> **EXERCISE BRIEF**
How many lines in the records below contain the string "equals"? Answer with the number alone.

====== RECORDS SHOWN ======

First-principles data

At the DFT (r2SCAN) level, Ba2CrNiO6 (space group P4/mmm) shows an electronic density of states near the Fermi level (within about 0.2 eV) of 0.403 states/eV per atom, a near-E_F spin polarization of 69.12 % and a largest local spin magnetic moment μ_spin of 1.212 μB.

At the MACE-MPA-0 (machine-learned potential) level, BaO6Sc2Sn (space group R32) shows an average volume per atom of 14.0 Å³/atom.

According to PBE+D4, AlGaIn3N5 (space group Cm) has a computed lowest direct bandgap of 0.457 eV.

According to DFT (PBE), Nb2WTiO8 (space group Pmmm) has an electronic density of states near the Fermi level (within about 0.4 eV) of 0.518 states/eV per atom.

cubic Mn$_{3}$Si (Pm$\bar{3}$n) was studied in r²SCAN, where its shear modulus equals 88 GPa and its Young's modulus equals 194 GPa.
MnTlPO₄ (P6₃, hexagonal) was studied in r2SCAN+U, where its largest site-resolved magnetic moment equals 4.06 μ_B, its magnetic polarization J equals 0.00 T and its energy gain of the FM state over the most stable alternative spin configuration equals -3 meV per magnetic atom.
AlAuK₂As₂ (Ibam, orthorhombic) was studied in r²SCAN, where its theoretical band-gap energy equals 0.62 eV.
Within r²SCAN, Pt2ZrIn (P63/mmc) is found to have a formation energy per atom of -0.96 eV/atom.
Within GGA-PBEsol, zircon-type YCrO$_{4}$ is found to have a V/N of 13.0 Å³ per atom. When it is measured, the volume is 13.17 Å³/atom (diffraction).
Within r²SCAN, tetragonal Ag$_{4}$CoO$_{4}$ (P4$_{2}$/nmc) (remark: the magnetic order is undecided) is found to have a largest site-resolved magnetic moment of 2.88 μ_B, a magnetic polarization J of 0.32 T, a modulus of the electron spin polarization P(E$_{F}$) of 73 % and an energy gain of the FM state over the most stable alternative spin configuration of 0.4 meV per magnetic atom.
Within r2SCAN+rVV10, NaTe3 (P-3c1) is found to have a formation energy per atom of -0.47 eV/atom. In the lab, it shows a formation enthalpy of -50.3 kcal/mol (298 K).
Within r²SCAN, Ca3NiCrO6 (R-3c) (remark: the magnetic order is undecided) is found to have a largest site-resolved magnetic moment of 1.63 μ_B and a magnetic polarization J of 0.00 T.
Within r2SCAN+U, K3W4O13 (I4/mmm) is found to have a V/N of 12.8 Å³ per atom.
Within r²SCAN, rorisite (CaClF) (P4/nmm) is found to have a theoretical density of 3.05 g/cm³, a signed distance to the hull of all other phases (positive above) of -28 meV/atom and an E$_{coh}$ per atom of 4.94 eV/atom.
Within r2SCAN+rVV10, NaCl-type LiBr is found to have a formation energy per atom of -1.74 eV/atom. As measured, it has a formation enthalpy of -83.9 kcal/mol (NaCl type, 298 K).
cubic Dy$_{3}$Mg$_{13}$ (Im$\bar{3}$m) was studied in GGA-PBE, where its formation energy per atom equals -0.03 eV/atom.
trigonal Na$_{3}$AuF$_{4}$ (P$\bar{3}$m1) was studied in HSE, where its magnetic moment per atom equals 0.00 Bohr magnetons per atom.
Within HSE, tetragonal Cs$_{2}$BaGe$_{4}$ (P$\bar{4}$m2) is found to have a theoretical band-gap energy of 0.00 eV.
Within r2SCAN+rVV10, orthorhombic BiSbS$_{3}$ (Pnma) is found to have a theoretical density of 5.72 g/cm³, a signed distance to the hull of all other phases (positive above) of 2 meV/atom and an E$_{coh}$ per atom of 3.30 eV/atom.
Within r2SCAN+rVV10, triclinic CsCuCl$_{3}$ (P$\bar{1}$) (remark: the magnetic order is undecided) is found to have a largest site-resolved magnetic moment of 0.57 μ_B, a magnetic polarization J of 0.02 T and an energy gain of the FM state over the most stable alternative spin configuration of -0.3 meV per magnetic atom. Measurements on CsCuCl3 (hexagonal, P6122) find an ordered moment of 0.58 μB (for Cu, 4.2 K).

======

> **SOLVED EXERCISE**
5